Among the other internees held were high-profile republicans such as William T Cosgrave, Terence MacSwiney, Seán T O'Kelly, Richard Mulcahy and Gerry Boland.

Collins wrote in a letter from the camp in September 1916 that in his estimation, at least a quarter of the men in the North Camp were completely ignorant of the Easter Rising. They simply got caught up in the British authority's national sweep.

Aged just 26 when he was held at Frongoch, Collins was better able to handle the conditions than older men who had families at home.

Collins wrote in correspondence: "There is only one thing to do while the situation is what it is, (and that is to) make what I can of it."

The Irish prisoners were guarded by British soldiers deemed too old or unfit to fight on the front line in the war-fields of France and Belgium.

Had the prisoners decided to escape from Frongoch, it's likely they could have fled without capture. But given the remoteness of the camp (it was almost 20 miles away from the nearest large town), the prize for breaching the wire was considered insufficient for the risk involved.

Also, Britain was at war and while most Welsh people would have let them go on their way, others wouldn't have hesitated to notify the authorities.

So when the first batch of men arrived in June of 1916, they established an internal organisation to help them through the long days. Some believed they would be held here for years. Many of the internees were teachers, linguists and academics. Irish history and language classes were quickly established and by August of 1916, the prisoners had access to French, Spanish, Latin, mathematics, short-hand and book-keeping classes.

Local Plaid Cymru councillor Elwyn Edwards told me on a recent visit: "I used to know an old man who, when he was a teenager, helped Michael Collins to learn some Welsh. Collins was very eager to learn the language and was so impressed that the local tradesmen were able to converse in their native tongue and hold on to their language while the Irish were not."

Many of the men also learned to play traditional instruments and there was even a drama society of sorts.

Sport, too, was vital in offering some much-needed respite from the monotony of camp life.

"The men played an awful lot of sport when they could, especially Gaelic football. Actually, they weren't allowed to play hurling because the prison guards were worried they might turn the hurls on them," explains Frongoch councillor Alwyn Jones, whose home is built on the site of the South Camp.

I walk with him over a bridge to a field known locally as 'Croke Park'. Two thirds of the large field are relatively flat but an embankment rises on the final third. "You see they'd play here in the flat part," explained Cllr Jones, adding "and the rest of them men would gather up on the embankment to get a good view of the proceedings.

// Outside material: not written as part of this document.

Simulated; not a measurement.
{"formula": "C3H10N9NaO5", "space_group": "Pc", "property": "spin–orbit splittings at the band edges", "method": {"name": "r²SCAN with spin–orbit coupling", "program": "dft", "known_error": "In our tests on 11 semiconductors with no atom heavier than tellurium, r²SCAN's split-off energies were typically 5% under the measured ones (in Carrier and Wei, arXiv:cond-mat/0403409), while its gaps are usually too narrow, and its spin splittings have had only one test against measurement (Sakano et al., arXiv:1205.3005)."}, "notes": ["The bands, and so the gap, were made self-consistent with spin–orbit coupling, with no atom moved.", "Coordinates of k are in the reciprocal axes of the conventional cell.", "The remaining notes are on the crystal's structure and ground state.", "The gap in r²SCAN+rVV10 is typically 20 to 30% too narrow, by our tests."], "values": {"r²SCAN_gap_without_the_coupling_eV": 3.16, "r²SCAN_gap_with_the_coupling_eV": 3.15, "valence_top_at": "zone-boundary point k = (0.5, 0, 0)", "conduction_bottom_at": "zone-boundary point k = (0, 0.5, 0)", "valence_spin_splitting_meV": 0, "valence_spin_splitting_coefficient_α_eV_Å": "under 0.05", "conduction_spin_splitting_meV": 0, "conduction_spin_splitting_coefficient_α_eV_Å": "under 0.05"}, "structure": {"cell": {"a": 11.634, "b": 3.438, "c": 15.037, "beta": 121.76}, "sites": [["Na", "2a", -0.0013, 0.0576, -0.0014], ["C", "2a", 0.3614, 0.247, 0.215], ["C", "2a", 0.4329, 0.3126, 0.1603], ["C", "2a", 0.5751, 0.209, 0.2104], ["O", "2a", 0.0035, 0.264, 0.749], ["O", "2a", 0.0779, 0.4236, 0.4384], ["O", "2a", 0.4331, 0.4777, 0.5213], ["O", "2a", 0.6393, 0.2953, 0.9782], ["O", "2a", 0.9026, 0.4532, 0.5469], ["N", "2a", 0.2086, 0.8846, 0.746], ["N", "2a", 0.2334, 0.1208, 0.1693], ["N", "2a", 0.3156, 0.7679, 0.8331], ["N", "2a", 0.3625, 0.4629, 0.0678], ["N", "2a", 0.4143, 0.3171, 0.3167], ["N", "2a", 0.6505, 0.1979, 0.1663], ["N", "2a", 0.6538, 0.0939, 0.3095], ["N", "2a", 0.7737, 0.0755, 0.2378], ["N", "2a", 0.7748, 0.0149, 0.3234], ["H", "2a", 0.0568, 0.4811, 0.8699], ["H", "2a", 0.0757, 0.1032, 0.7512], ["H", "2a", 0.1755, 0.4543, 0.4849], ["H", "2a", 0.3679, 0.3623, 0.4488], ["H", "2a", 0.5617, 0.4457, 0.9231], ["H", "2a", 0.6446, 0.0814, 0.938], ["H", "2a", 0.627, 0.2455, 0.09], ["H", "2a", 0.807, 0.4875, 0.0167], ["H", "2a", 0.9375, 0.4143, 0.6217], ["H", "2a", 0.9345, 0.0845, 0.7422]], "relaxed_in": "r²SCAN+rVV10", "starting_structure": "a measured one from the Crystallography Open Database"}, "ground_state": {"method": "r²SCAN+rVV10", "program": "dft", "energy_above_hull_meV_per_atom": 256, "magnetic_order": "none"}, "notes_on_the_results": {"notes": ["Without the coupling, neither edge is a threefold level that lies clear of the other bands, so no split-off energy is given.", "Spins at the valence edge: the band's two branches lie within 1 meV of each other. Near the zone-boundary point k = (0.5, 0, 0) they have no splitting that is linear in k, or one with a coefficient under 0.05 eV Å.", "Spins at the conduction edge: the band's two branches lie within 1 meV of each other. Near the zone-boundary point k = (0, 0.5, 0) they have no splitting that is linear in k, or one with a coefficient under 0.05 eV Å.", "The remaining notes are on the crystal's structure and ground state.", "Its volume ends 5% smaller than in the measured structure from which it began. The calculation leaves out thermal and zero-point expansion."]}, "run_times": {"this_property": ["r²SCAN single point, 2 runs (56 atoms): 12 s (24 k-points) and 25 s (72 k-points) on 16 vCPUs (AMD EPYC).", "r²SCAN single point with band energies, 2 runs (56 atoms, 24 k-points): 21 s (bands at 22 k-points) and 41 s (bands at 72 k-points) on 16 vCPUs (AMD EPYC).", "r²SCAN+SOC single point with band energies (56 atoms, 24 k-points, with a search for the band edges over many further k-points): 2.4 min on 16 vCPUs (AMD EPYC).", "Together these used 65 vCPU-minutes."]}}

The games used to be fierce, we're told - the men really went for it."

By the end of 1916, the new British government accepted that the ploy of holding hundreds of men without charge on a remote Welsh hillside was both counter-productive and embarrassing.

By Christmas of that year, most of the men had returned to Ireland to be with their families. But many returned as different men, some deeply affected by the conditions of their internment and the fact they were treated as prisoners though they had not taken part in any form of insurrection.

For others, Frongoch was hugely useful. It allowed rebel leaders to recruit and indoctrinate willing combatants.

The Ireland the men would return to had changed as well. Where once aspirations of freedom, liberty and complete self-governance were deemed fanciful, these now appeared much more attainable.

Having left behind their Welsh prison camp, the graduates of Frongoch's University of Revolution were now ready to put what they'd learned there into practice.